Simple tax change could help boost employee share ownership

by Employee Share Ownership on August 2, 2017

Article from The Australian by Employee Ownership Australia and New Zealand chair Angela Perry.

12:05AM July 29, 2017

Imagine that when you leave a job, you take a sizeable nest egg in the form of a piece of the company — on top of your superannuation.

Thanks to employee ownership schemes, many Australian workers are able to do just that.

Just over one in four companies on the ASX 200 have schemes that help staff accumulate equity in their firms, according to the Employee Ownership Australian Index, which was launched earlier this year.

The concept of employee ownership is central to individual wealth creation and has the potential to be an important savings vehicle for a sizeable number of everyday Australians.

And with more of us working for multiple companies during our working life, owning a stake in your workplace and being able to transfer those shares easily — either towards or into superannuation — is vital.

Workers are much more open to change.

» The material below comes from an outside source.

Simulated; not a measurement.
{"material": "ScGa on AlN(0001)", "family": "contacts to nitride semiconductors", "design": {"semiconductor": "AlN", "face": "(0001)", "contact": "ScGa"}, "name": "ScGa on AlN(0001)", "semiconductor": "AlN", "semiconductor_face": "(0001)", "contact": "ScGa", "contact_structure": "relaxed from COD 2310243", "contact_space_group": "Cmcm", "spin": "none, so any magnetic order is left out", "terminating_element": null, "segregated_element": null, "method": "Periodic cells of alternating semiconductor and contact, each with two interfaces and its own orientation of the contact, which takes the strain. The learned potential PET-MAD chose each cell's endings and arrangement. Our DFT code then relaxed all but the semiconductor's middle in r²SCAN (PAW, 480 eV). A barrier joins r²SCAN's Fermi level to the bulk's HSE06 band edges through the electrostatic potential in that middle, with spin–orbit coupling in the valence edge. It is the named face's, and the interface energy is the mean of that face's and the opposite one's. The interface energy is against the bulk semiconductor and the strained contact, whose strain energy is the learned potential's, at the chemical potentials given, which are in the middle of any range that is left free, and against the pure element for any added atoms. That with no reservoir has each cell at the potentials that favour it least, of those that the two crystals allow. A relaxation has settled once its forces are under 0.12 eV/Å and the next step promises under 0.03 eV, or once they are under 0.35 eV/Å and two steps have gained under 0.03 eV.", "check_against_measurements": {"summary": "This method failed its comparison with measurements on such contacts. Against published electron barriers of 13 contacts on GaN and AlN, it was 1.16 eV off (root mean square), though studies of n-type and p-type layers differ by more than that among themselves. Within one study, the difference between two contacts was 1.00 eV off, which is worse than the 0.42 eV of predicting none. AlGaN₂, BN, most compounds and interface energies are unchecked. That comparison came before the search was made to favour stoichiometric faces, and a rerun of most of its cases was still worse than predicting none. The calculated gaps of GaN and AlN are 3.15 and 5.61 eV, against a measured 3.43 (Liu et al., MRS Proceedings) and 6.02 (Physical Review B 82, 075208, 2010). So these values are this method's, and aren't known to be a real contact's.", "properties": {}}, "notes": ["on this polar face the barrier is rough, as the potential's slope in the semiconductor's middle is followed in a straight line to the face", "every interface is clean and at 0 K; the search lets the outer 3 to 4 Å of each crystal mix, which for a reactive metal can take up most or all of the contact, as that may be only 11 Å thick", "the search is short and can miss the lowest arrangement, and the barriers have no image lowering or band bending", "the k-mesh is shifted to leave out the zone's centre, so states at a band's very edge aren't sampled; a negative barrier means that the Fermi level lies in the band, and its size is rough", "VASP supplied the band edges' small steps from the k-mesh to the true extrema, and the spin–orbit shift", "in choosing the cells, any more or less N than a stoichiometric face has was priced at whichever end of the semiconductor's range of chemical potentials favours it least", "the search could add or remove outer atoms, so the element that meets the contact needn't be the one that usually ends this face"], "caution": "Some of these results are doubtful; see the notes after them.", "electron_barrier_eV": 2.57, "hole_barrier_eV": 3.04, "hse06_band_gap_eV": 5.61, "interface_energy_J_per_m2": 1.5, "interface_energy_with_no_reservoir_J_per_m2": 1.98, "values_are": "means over the cells", "cells_without_a_result": 0, "barrier_standard_error_eV": 0.14, "barrier_standard_error_is": "from the 0.27 eV by which such a contact's cells usually scatter", "chemical_potentials_against_the_elements_eV": {"Al": -1.63, "N": -1.63, "Sc": -0.7, "Ga": -0.7}, "cells": [{"contact_face": "(111)", "contact_strains_percent": [1.2, -2.2], "area_angstrom2": 58.5, "formula": "Al63Ga17N63Sc21", "electron_barrier_eV": 2.43, "hole_barrier_eV": 3.18, "interface_energy_J_per_m2": 1.65, "rough_electron_barrier_at_the_opposite_face_eV": 1.58, "k_mesh": [6, 4, 1], "largest_force_eV_per_angstrom": 0.118, "relaxation_settled": true, "thickest_mixed_layer_angstrom": 0.0, "contact_atoms": 38, "contact_atoms_over_3.6_angstrom_from_the_semiconductors": 24, "structure_from_the_learned_potential": {"lattice_angstrom": [[0.0, 5.38, 0.0], [-10.871, -2.69, 0.0], [-3.725, 0.681, 35.56]], "species": ["Sc", "Sc", "Ga", "Ga", "Ga", "Sc", "Sc", "Sc", "Sc", "Sc", "N", "N", "N", "N", "N", "N", "N", "Al", "Al", "Al", "Al", "Al", "Al", "Al", "N", "N", "N", "N", "N", "N", "N", "Al", "Al", "Al", "Al", "Al", "Al", "Al", "N", "N", "N", "N", "N", "N", "N", "Al", "Al", "Al", "Al", "Al", "Al", "Al", "N", "N", "N", "N", "N", "N", "N", "Al", "Al", "Al", "Al", "Al", "Al", "Al", "N", "N", "N", "N", "N", "N", "N", "Al", "Al", "Al", "Al", "Al", "Al", "Al", "N", "N", "N", "N", "N", "N", "N", "Al", "Al", "Al", "Al", "Al", "Al", "Al", "N", "N", "N", "N", "N", "N", "N", "Al", "Al", "Al", "Al", "Al", "Al", "Al", "N", "N", "N", "N", "N", "N", "N", "Al", "Al", "Al", "Al", "Al", "Al", "Al", "N", "N", "N", "N", "N", "N", "N", "Al", "Al", "Al", "Al", "Al", "Al", "Al", "Ga", "Ga", "Sc", "Sc", "Ga", "Ga", "Sc", "Sc", "Ga", "Ga", "Sc", "Sc", "Sc", "Sc", "Ga", "Ga", "Ga", "Ga", "Sc", "Sc", "Sc", "Sc", "Ga", "Ga", "Ga", "Ga", "Sc", "Sc"], "cartesian_positions_angstrom": [[-10.211, 2.404, -14.747], [-4.571, 0.801, -14.346], [-2.019, 4.874, -14.108], [-7.777, 1.211, -13.833], [-6.204, -0.297, -12.346], [-8.947, -1.698, -12.134], [-3.345, 3.706, -12.073], [-6.116, 2.407, -12.053], [-10.817, 0.856, -12.13], [-1.554, 0.875, -11.895], [-9.357, -0.045, -10.432], [0.002, 5.321, -10.434], [-1.57, 2.625, -10.416], [-7.729, 2.743, -10.352], [-3.046, -0.05, -10.363], [-4.687, 2.744, -10.331], [-6.221, 0.117, -10.243], [-9.264, 1.758, -9.734], [-7.748, -0.833, -9.679], [-4.68, -0.826, -9.663], [-3.171, 1.758, -9.683], [-10.846, -0.948, -9.669], [-1.538, 4.404, -9.647], [-6.229, 1.844, -9.524], [-9.312, 1.785, -7.848], [-7.771, -0.882, -7.8], [-3.113, 1.786, -7.816], [-4.658, -0.881, -7.788], [-10.873, -0.918, -7.815], [-1.542, 4.456, -7.797], [-6.213, 1.817, -7.707], [-9.322, 0.002, -7.175], [-10.862, 2.67, -7.176], [-3.099, -0.004, -7.166], [-1.555, 2.666, -7.167], [-7.788, 2.708, -7.152], [-6.216, -0.0, -7.14], [-4.644, 2.709, -7.141], [-9.324, 0.002, -5.299], [-6.214, -0.002, -5.274], [-7.777, 2.694, -5.282], [-3.1, -0.001, -5.292], [-4.651, 2.693, -5.275], [0.002, -0.005, -5.3], [-1.552, 2.683, -5.295], [0.0, 1.788, -4.669], [-7.77, -0.894, -4.662], [-9.321, 1.791, -4.662], [-4.656, -0.894, -4.66], [-6.214, 1.797, -4.667], [-1.551, 4.479, -4.669], [-3.103, 1.79, -4.661], [0.0, 1.793, -2.781], [-7.765, -0.897, -2.781], [-9.318, 1.793, -2.781], [-4.659, -0.897, -2.781], [-6.212, 1.793, -2.781], [-1.553, 4.483, -2.781], [-3.106, 1.793, -2.781], [-9.318, 0.0, -2.193], [-6.212, 0.0, -2.193], [-7.765, 2.69, -2.193], [-3.106, 0.0, -2.193], [-4.659, 2.69, -2.193], [0.0, 0.0, -2.193], [-1.553, 2.69, -2.193], [-9.318, 0.0, -0.294], [-6.212, 0.0, -0.294], [-7.765, 2.69, -0.294], [-3.106, 0.0, -0.294], [-4.659, 2.69, -0.294], [0.0, 0.0, -0.294], [-1.553, 2.69, -0.294], [0.0, 1.793, 0.294], [-7.765, -0.897, 0.294], [-9.318, 1.793, 0.294], [-4.659, -0.897, 0.294], [-6.212, 1.793, 0.294], [-1.553, 4.483, 0.294], [-3.106, 1.793, 0.294], [0.0, 1.793, 2.193], [-7.765, -0.897, 2.193], [-9.318, 1.793, 2.193], [-4.659, -0.897, 2.193], [-6.212, 1.793, 2.193], [-1.553, 4.483, 2.193], [-3.106, 1.793, 2.193], [-9.318, 0.0, 2.781], [-6.212, 0.0, 2.781], [-7.765, 2.69, 2.781], [-3.106, 0.0, 2.781], [-4.659, 2.69, 2.781], [0.0, 0.0, 2.781], [-1.553, 2.69, 2.781], [-9.312, -0.005, 4.679], [-6.209, 0.002, 4.698], [-7.757, 2.688, 4.685], [-3.111, 0.006, 4.687], [-4.657, 2.695, 4.701], [-0.003, -0.004, 4.702], [-1.563, 2.689, 4.686], [-0.003, 1.805, 5.239], [-7.761, -0.902, 5.256], [-9.304, 1.786, 5.244], [-4.654, -0.89, 5.276], [-6.206, 1.796, 5.274], [-1.573, 4.479, 5.254], [-3.111, 1.791, 5.277], [-0.003, 1.815, 7.143], [-9.298, 1.776, 7.154], [-7.766, -0.91, 7.171], [-1.583, 4.478, 7.171], [-6.203, 1.8, 7.2], [-4.646, -0.877, 7.202], [-3.107, 1.79, 7.21], [-0.001, 0.001, 7.614], [-9.313, -0.014, 7.724], [-6.221, -0.006, 7.744], [-7.764, 2.684, 7.746], [-1.553, 2.688, 7.745], [-4.652, 2.714, 7.77], [-3.104, 0.013, 7.798], [-0.004, 5.376, 9.467], [-6.255, -0.012, 9.645], [-9.328, -0.036, 9.668], [-4.654, 2.761, 9.688], [-7.797, 2.669, 9.704], [-1.537, 2.687, 9.691], [-3.063, 0.039, 9.827], [-9.408, 1.783, 10.149], [-1.452, 4.484, 10.196], [-10.872, -0.981, 10.206], [-6.203, 1.799, 10.228], [-7.785, -0.919, 10.31], [-4.695, -0.817, 10.345], [-3.122, 1.891, 10.365], [-10.746, 2.656, 12.38], [-5.33, 1.087, 12.546], [-2.754, -0.046, 12.717], [-8.087, 1.432, 12.8], [-3.356, 2.654, 13.089], [-8.75, -1.203, 13.151], [-0.507, 2.712, 13.193], [-5.916, 3.88, 13.278], [-2.362, 1.286, 15.102], [-7.827, 2.686, 15.178], [-10.657, 2.785, 15.287], [-5.223, 1.385, 15.298], [-8.595, 0.024, 15.882], [-3.162, 3.992, 15.782], [-6.006, -1.203, 16.055], [-0.559, 2.851, 16.011], [-5.09, 2.657, 17.846], [-10.536, -1.293, 17.877], [-2.491, 1.533, 17.877], [-7.942, 2.876, 18.005], [-5.869, 0.071, 18.593], [-0.453, 4.18, 18.64], [-3.283, 4.182, 18.644], [-8.741, 0.239, 18.781], [-2.365, 3.031, 20.831], [-7.752, -1.291, 20.641], [-10.659, -0.957, 20.713], [-5.198, 2.911, 20.66]]}, "structure_relaxed_in_r2scan": {"lattice_angstrom": [[0.0, 5.38, 0.0], [-10.871, -2.69, 0.0], [-3.674, 0.697, 35.538]], "species": ["Sc", "Sc", "Ga", "Ga", "Ga", "Sc", "Sc", "Sc", "Sc", "Sc", "N", "N", "N", "N", "N", "N", "N", "Al", "Al", "Al", "Al", "Al", "Al", "Al", "N", "N", "N", "N", "N", "N", "N", "Al", "Al", "Al", "Al", "Al", "Al", "Al", "N", "N", "N", "N", "N", "N", "N", "Al", "Al", "Al", "Al", "Al", "Al", "Al", "N", "N", "N", "N", "N", "N", "N", "Al", "Al", "Al", "Al", "Al", "Al", "Al", "N", "N", "N", "N", "N", "N", "N", "Al", "Al", "Al", "Al", "Al", "Al", "Al", "N", "N", "N", "N", "N", "N", "N", "Al", "Al", "Al", "Al", "Al", "Al", "Al", "N", "N", "N", "N", "N", "N", "N", "Al", "Al", "Al", "Al", "Al", "Al", "Al", "N", "N", "N", "N", "N", "N", "N", "Al", "Al", "Al", "Al", "Al", "Al", "Al", "N", "N", "N", "N", "N", "N", "N", "Al", "Al", "Al", "Al", "Al", "Al", "Al", "Ga", "Ga", "Sc", "Sc", "Ga", "Ga", "Sc", "Sc", "Ga", "Ga", "Sc", "Sc", "Sc", "Sc", "Ga", "Ga", "Ga", "Ga", "Sc", "Sc", "Sc", "Sc", "Ga", "Ga", "Ga", "Ga", "Sc", "Sc"], "cartesian_positions_angstrom": [[-10.25, 2.42, -14.691], [-4.534, 0.815, -14.32], [-2.037, 4.857, -14.102], [-7.831, 1.23, -13.779], [-6.212, -0.258, -12.332], [-9.004, -1.67, -12.147], [-3.302, 3.693, -12.036], [-6.09, 2.447, -12.074], [-10.877, 0.846, -12.132], [-1.523, 0.86, -11.93], [-9.354, -0.042, -10.35], [0.016, 5.331, -10.353], [-1.576, 2.641, -10.368], [-7.72, 2.742, -10.298], [-3.057, -0.036, -10.286], [-4.687, 2.741, -10.277], [-6.222, 0.103, -10.182], [-9.259, 1.762, -9.74], [-7.752, -0.842, -9.678], [-4.68, -0.83, -9.668], [-3.164, 1.763, -9.688], [-10.857, -0.941, -9.682], [-1.536, 4.422, -9.663], [-6.226, 1.841, -9.529], [-9.308, 1.786, -7.809], [-7.772, -0.885, -7.761], [-3.11, 1.791, -7.782], [-4.658, -0.884, -7.756], [-10.877, -0.915, -7.787], [-1.542, 4.461, -7.772], [-6.212, 1.816, -7.682], [-9.324, 0.002, -7.189], [-10.859, 2.672, -7.193], [-3.098, -0.003, -7.185], [-1.553, 2.672, -7.18], [-7.785, 2.706,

Companies notice that having an ownership stake also gives them a new sense of understanding what it is like to be an owner and not just an employee, which often leads to culture shifts.

University of Melbourne research also found that owner-employees have a sense of belonging, of being part of the company, as well as increased engagement, and a strong sense that they are building a nest egg.

It turns out that when you have a stake in your workplace you are happy to go the extra mile.

This is why we think there are more changes that are needed to encourage broad employee ownership and help employees save for retirement.

One key measure would be removing tax at cessation of employment, when an employee leaves their job.

At present, when employees leave their jobs, they are taxed on shares accumulated through employee ownership schemes, usually at their marginal rate.

So workers often are forced to sell some or all of their shares when they leave a company.

Australia is the only country that taxes employees on cessation of employment.

In Australia, tech success story Computershare offers its 16,000 employees two share ownership scheme options.

In one scheme, each employee contributes a minimum of $1500 and up to $5000 over 12 months in equal instalments, and Computershare matches that contribution dollar for dollar, up to $3000 a year, to buy shares.

Computershare also offers another scheme where employees who elect to take part contribute $500 over 12 months in equal instalments and the company contributes $500 to buy shares.

Computershare digital channels team leader Evan Giosis has been able to build up a sizeable stake during his 17 years with the firm, which provides corporate trust, stock transfer and employee share plan services.

Giosis says he is more passionate than ever about the success of share schemes. “Not only because they pay me to do a job I love but also because I now own a part of the company,” he says. “The dividends also come in very handy trying to keep up with the appetite of my three young boys.”

Computershare’s employee equity scheme is a great example of how this is working positively.

By removing tax at cessation of employment the federal government would help employees to own a stake in their company and save for their futures.

Angela Perry is the chairwoman of Employee Ownership Australia and New Zealand and is a qualified English barrister and Australian qualified solicitor.